I start with the event generation in the website and the mobile app. Both run AngularJS. The mobile app is built using Ionic, which is AngularJS as well. The events are send to a REST backend created as a spring boot application. The spring boot application stores the events in Kafka. Using the Kafka Streams API I’ll show you how to do some basic window based calculations. A long the way I’ll explain some of the concepts or point you to other resources. In the next blogs I am going to talk about Elastic Logstash and Kibana as well as Apache Flink.
Before we dive into the details first a technical overview of the solution.

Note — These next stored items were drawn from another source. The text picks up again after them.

Si 9.024 5.344 0.309
C 3.924 3.104 0.4
H 11.18 6.331 0.42
H 3.09 10.484 0.472
C 10.355 12.274 0.515
H 3.448 2.141 0.596
C 7.161 2.373 0.73
H 1.701 6.172 0.702
Si 9.099 2.236 0.76
Si 5.811 5.557 0.901
H 5.501 7.018 0.912
Si 1.507 8.605 0.874
C 10.906 9.372 1.031
Si 6.584 0.665 1.182
C 10.425 6.197 1.201
C 7.536 5.214 1.58
H 5.636 10.321 1.591
H 5.229 0.781 1.741
H 0.942 2.941 1.754
Si 4.097 4.244 1.841
C 8.263 8.319 1.829
H 10.889 5.551 1.949
Si 10.15 7.904 2.001
Si 10.118 11.029 1.964
H 3.063 1.076 2.157
Si 7.504 3.432 2.255
F 2.832 5.178 2.3
C 9.276 2.894 2.49
C 8.268 11.508 2.487
H 10.009 3.688 2.562
C 2.208 8.594 2.596
C 5.704 10.024 2.648
Si 7.638 6.723 2.661
H 5.108 9.112 2.709
C 0.958 2.962 2.847
H 2.816 7.699 2.777
H 2.833 9.479 2.762
Si 7.571 9.806 2.966
C 3.505 1.113 3.157
H 0.613 2.003 3.238
H 1.964 3.167 3.195
H 0.311 3.756 3.221
H 0.571 6.317 3.228
H 9.426 2.18 3.299
Si 4.599 2.67 3.449
H 5.401 5.95 3.473
C 6.524 2.583 3.559
H 8.748 6.493 3.635
H 5.478 7.699 3.597
C 6.069 6.792 3.701
C 11.091 7.683 3.738
C 10.958 10.776 3.72
H 2.66 1.254 3.848
Si 0.783 8.64 3.776
Si 4.93 11.325 3.786
Si 7.141 0.829 4.01
H 11.576 11.661 3.962
H 8.069 4.944 4.537
H 3.891 10.595 4.577
C 8.118 9.722 4.865
C 6.229 11.97 4.928
H 9.343 1.407 5.13
H 1.325 4.763 5.088
C 4.526 3.192 5.218
Si 6.412 3.407 5.241
H 1.34 8.793 5.15
Si 9.703 10.781 5.179
C 8.51 0.719 5.312
H 1.268 3.043 5.447
Si 6.67 6.59 5.445
C 7.481 4.912 5.471
Si 10.478 7.245 5.571
Si 8.373 8.109 5.798
C 1.531 4.019 5.869
Si 4.952 1.511 6.034
Si 6.795 10.571 5.996
H 9.522 3.428 6.086
H 2.621 0.916 6.221
H 5.711 9.57 6.248
Si 3.344 4.125 6.266
H 3.671 5.574 6.344
H 11.571 7.939 6.301
H 5.576 6.743 6.433
C 6.573 2.2 6.631
Si 8.844 4.599 6.722
C 3.464 0.807 6.918
C 10.187 5.898 7.042
H 10.972 9.588 6.968
C 10.266 10.422 6.963
H 0.832 11.809 6.98
Si 7.836 0.93 7.073
H 4.222 11.544 7.128
H 11.164 2.605 7.238
Si 0.43 4.276 7.372
H 2.7 8.073 7.476
H 3.515 3.578 7.633
C 8.405 8.24 7.672
C 7.475 11.238 7.654
H 5.565 4.402 7.77
H 3.166 1.278 7.857
Si 11.112 11.741 7.981
C 11.16 3.235 8.13
Si 6.465 3.252 8.056
H 7.426 8.003 8.1
Si 8.794 9.95 8.104
H 11.559 8.537 8.208
H 6.619 6.338 8.269
C 8.118 4.067 8.361
Si 9.704 7.111 8.517
H 3.255 10.688 8.509
C 9.064 1.079 8.647
H 0.618 2.153 8.594
C 2.807 7.984 8.569
H 3.864 7.749 8.763
H 2.342 4.288 8.916
C 1.445 4.915 8.868
H 4.605 2.287 8.975
Si 9.518 2.987 9.021
C 11.26 8.002 9.122
C 5.654 2.086 9.245
Si 2.422 9.722 9.247
Si 6.508 12.024 9.183
Si 7.368 5.552 9.271
Si 1.649 6.713 9.344
H 5.169 11.387 9.283
C 11.93 10.882 9.401
H 0.83 4.58 9.723
H 5.074 5.063 9.856
C 9.185 9.864 9.946
C 8.686 6.618 10.098
Si 10.915 9.467 10.208
H 0.938 0.864 10.275
Si 9.23 11.729 10.274
C 6.032 4.851 10.354
Si 0.965 11.352 10.642
H 3.627 3.578 10.656
H 6.78 8.627 10.68
C 7.414 11.666 10.744
Si 5.915 3.008 10.813
C 9.859 3.642 10.778
H 10.956 3.71 10.874
Si 8.234 8.412 10.939
H 7.228 10.61 10.934
C 2.167 7.005 11.142
H 3.273 7.015 11.132
C 2.381 10.15 11.113

A cell of the film after the reaction, with the volatile product taken out (43 C, 1 F, 57 H and 40 Si atoms), relaxed in r2SCAN+rVV10:
141
Lattice="11.3069 0.6532 0.2007 0.643 11.8084 0.0345 0.1989 0.0314 11.1319" pbc="T T T"
Si 9.027 5.343 0.322
C 3.955 3.079 0.39
H 11.213 6.277 0.501
H 3.097 10.457 0.474
C 10.368 12.267 0.521
H 3.49 2.109 0.573
C 7.198 2.374 0.746
H 1.714 6.146 0.693
Si 9.132 2.235 0.767
Si 5.795 5.561 0.913
H 5.502 7.025 0.921
Si 1.508 8.583 0.872
C 10.907 9.357 1.032
Si 6.602 0.672 1.193
C 10.421 6.172 1.25
C 7.53 5.218 1.593
H 5.619 10.334 1.601
H 5.249 0.798 1.757
Si 4.07 4.221 1.831
C 8.256 8.324 1.835
H 10.837 5.523 2.03
Si 10.146 7.899 2.014
Si 10.123 11.023 1.97
H 3.097 1.102 2.118
Si 7.547 3.439 2.269
F 2.709 5.007 2.291
C 9.336 2.893 2.502
C 8.274 11.508 2.495
H 10.121 3.644 2.604
C 2.207 8.567 2.596
Si 7.629 6.731 2.669
H 5.091 9.136 2.73
C 5.687 10.048 2.661
H 2.797 7.66 2.783
H 2.852 9.438 2.756
Si 7.56 9.816 2.974
C 3.482 1.156 3.139
H 0.559 6.314 3.241
H 9.441 2.153 3.297
Si 4.617 2.682 3.439
H 5.392 5.957 3.48
C 6.547 2.59 3.562
H 8.737 6.509 3.646
H 5.467 7.707 3.602
C 6.058 6.8 3.708
C 11.085 7.688 3.748
C 10.961 10.773 3.725
H 2.605 1.343 3.784
Si 0.786 8.638 3.78
Si 4.904 11.36 3.791
Si 7.142 0.833 4.017
H 11.575 11.662 3.966
H 8.07 4.962 4.542
H 3.862 10.634 4.582
C 8.109 9.73 4.873
C 6.217 11.986 4.931
H 1.255 4.675 4.99
H 9.34 1.41 5.136
C 4.535 3.204 5.204
Si 6.419 3.416 5.24
H 1.349 8.793 5.152
Si 9.702 10.781 5.184
C 8.509 0.719 5.319
H 1.26 2.968 5.421
C 7.48 4.924 5.474
Si 6.66 6.597 5.453
Si 10.469 7.254 5.573
C 1.5 3.971 5.798
Si 8.363 8.116 5.805
Si 4.95 1.533 6.037
Si 6.784 10.583 5.998
H 9.512 3.429 6.089
H 2.621 0.937 6.231
Si 3.315 4.157 6.182
H 3.593 5.62 6.164
H 11.559 7.949 6.306
H 5.697 9.585 6.251
H 5.566 6.739 6.444
C 6.577 2.21 6.632
Si 8.841 4.605 6.723
C 3.462 0.848 6.933
C 10.187 5.901 7.033
H 10.969 9.588 6.974
C 10.265 10.423 6.968
H 0.836 11.803 6.984
Si 7.836 0.935 7.078
H 11.154 2.587 7.238
H 4.219 11.591 7.174
Si 0.427 4.263 7.33
H 2.7 8.066 7.47
H 3.506 3.701 7.578
C 8.404 8.241 7.679
C 7.473 11.243 7.658
H 5.568 4.411 7.779
H 3.164 1.346 7.858
Si 11.114 11.74 7.986
C 11.158 3.232 8.119
Si 6.471 3.263 8.057
H 7.426 8.005 8.112
Si 8.793 9.953 8.108
H 11.561 8.537 8.207
H 6.623 6.346 8.288
C 8.123 4.077 8.365
Si 9.709 7.11 8.518
H 3.263 10.678 8.512
H 0.62 2.159 8.584
C 2.808 7.975 8.562
C 9.067 1.081 8.652
C 1.44 4.907 8.831
H 3.866 7.739 8.754
H 2.325 4.267 8.909
H 4.625 2.295 8.999
Si 9.521 2.991 9.023
C 11.263 7.999 9.12
Si 2.426 9.71 9.245
Si 6.516 12.031 9.191
C 5.679 2.094 9.251
Si 7.377 5.557 9.284
Si 1.65 6.7 9.331
H 5.173 11.405 9.294
C 11.935 10.876 9.403
H 0.794 4.583 9.669
H 5.088 5.047 9.861
C 9.188 9.866 9.95
C 8.699 6.62 10.109
Si 10.917 9.461 10.209
H 0.953 0.85 10.284
Si 9.237 11.731 10.28
C 6.044 4.853 10.369
H 3.665 3.55 10.641
Si 0.976 11.339 10.647
H 6.783 8.625 10.678
Si 5.95 3.009 10.822
C 9.871 3.645 10.78
C 7.42 11.672 10.754
H 10.967 3.727 10.87
Si 8.237 8.415 10.944
H 7.232 10.616 10.948
C 2.172 6.983 11.133
H 3.278 7.001 11.118
C 2.386 10.128 11.113
O 3.653 1.618 26.701
Hf 3.213 3.778 26.844
O 1.432 9.075 26.755
O 10.865 6.711 27.049
Hf 3.062 10.4 27.195
O 5.58 8.193 27.326
O 7.702 10.885 27.273
O 5.094 10.636 27.548
O 10.219 1.8 27.64
O 1.396 3.229 27.595
O 2.623 5.946 27.641
O 5.838 5.766 27.919
O 8.095 8.21 28.002
Hf 10.081 8.503 27.998
Hf 8.287 1.791 28.284
O 6.21 1.947 28.431
Hf 6.565 9.552 28.528
Hf 4.385 7.177 28.61
O 3.085 8.8 28.634
O 1.92 11.238 28.667
O 3.869 3.81 28.843
Hf 5.918 3.913 28.792
Hf 0.904 5.764 28.863
Hf 0.724 1.971 29.201
O 7.917 3.622 29.297
O 10.307 10.042 29.268
O 0.56 7.694 29.36
O 10.683 4.135 29.491
O 5.609 8.317 29.831
Hf 1.526 9.6 29.931
O 9.535 1.735 30.017
O 4.622 6.058 30.325
O 7.357 10.507 30.254
O 2.05 5.677 30.376
O 1.958 2.895 30.603
Hf 9.262 3.768 30.831
Hf 3.412 4.377 30.797
O 5.538 3.596 30.887
O 0.856 11.603 30.938
O 8.782 5.653 31.114
O 3.01 9.783 31.172
Hf 9.731 10.916 31.23
O 0.175 9.269 31.646
Hf 5.455 7.473 31.716
Si 6.688 10.673 31.83
Si 6.062 2.673 32.144
N 5.544 11.967 32.05
O 7.757 2.765 32.3
O 10.973 4.081 32.336
Hf 1.163 2.243 32.399
N 5.706 9.389 32.366
Si 8.443 6.42 32.506
O 0.516 6.663 32.582
O 9.1 7.919 32.558
Hf 3.998 10.477 32.639
N 10.158 1.612 32.699
O 6.867 6.505 32.651
Si 10.705 8.13 32.722
N 8.145 10.97 32.65
O 3.094 3.872 32.816
O 3.976 6.963 32.892
Si 10.847 5.342 33.347
Si 8.592 12.458 33.298
O 5.595 3.446 33.499
O 2.608 12.054 33.488
O 9.255 5.578 33.655
O 2.941 9.497 34.022
Si 4.159 3.884 34.068
O 0.33 8.638 34.165
Si 3.97 6.802 34.487
O 0.698 5.059 34.767
Si 1.826 8.628 34.779
O 8.251 1.883 34.88
O 1.056 2.531 34.86
O 4.268 5.265 34.869
Si 2.511 1.764 35.005
O 2.489 7.17 35.036
O 3.692 2.822 35.212
O 5.139 7.701 35.209
Si 0.437 3.798 35.741
O 9.738 3.712 35.965
O 1.602 9.267 36.241
Si 8.676 2.537 36.306
O 2.522 11.685 36.262
O 4.258 9.723 36.647
Si 5.144 8.364 36.672
Si 2.734 10.208 36.862
O 7.398 3.125 37.153
O 1.202 3.756 37.153
O 6.595 8.752 37.279
O 9.553 12.419 37.264
H 9.578 6.376 37.424
H 4.619 12.137 37.357
O 4.484 7.282 37.665
O 2.913 5.288 38.28
O 8.258 10.497 38.27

Sending events from AngularJS
The website that we want to send events from is written in AngularJS. Sending the event is extracted to a separate service. The send method accepts a name and an object containing the additional properties. Next to the name and the provided properties, we add a few properties in the service. CreateDate, origin and visitorId. The origin is website, to make it unique in relation to the mobile app. The visitorId is obtained from the $rootScope as you can see in the following code block.
angular.module('services')
.factory('UserEvent', ['$http', 'USER_EVENT_URL', 'User', '$rootScope', function ($http, USER_EVENT_URL, User, $rootScope) {
return {
send: function (eventName, additionalParams) {
var message = additionalParams;
if (!message) {
message = {};
}
message.name = eventName;
message.createDate = new Date();
message.origin = "website";
message.visitorId = $rootScope.visitorId;
var user = User.get();
if (user) {
message.username = user.username;
}
$http.post(USER_EVENT_URL + "/event", message);
}
};
}]);
The visitorId is obtained from a cookie or generated and stored in a cookie when the app is starting up in the browser. This is shown in the following code block.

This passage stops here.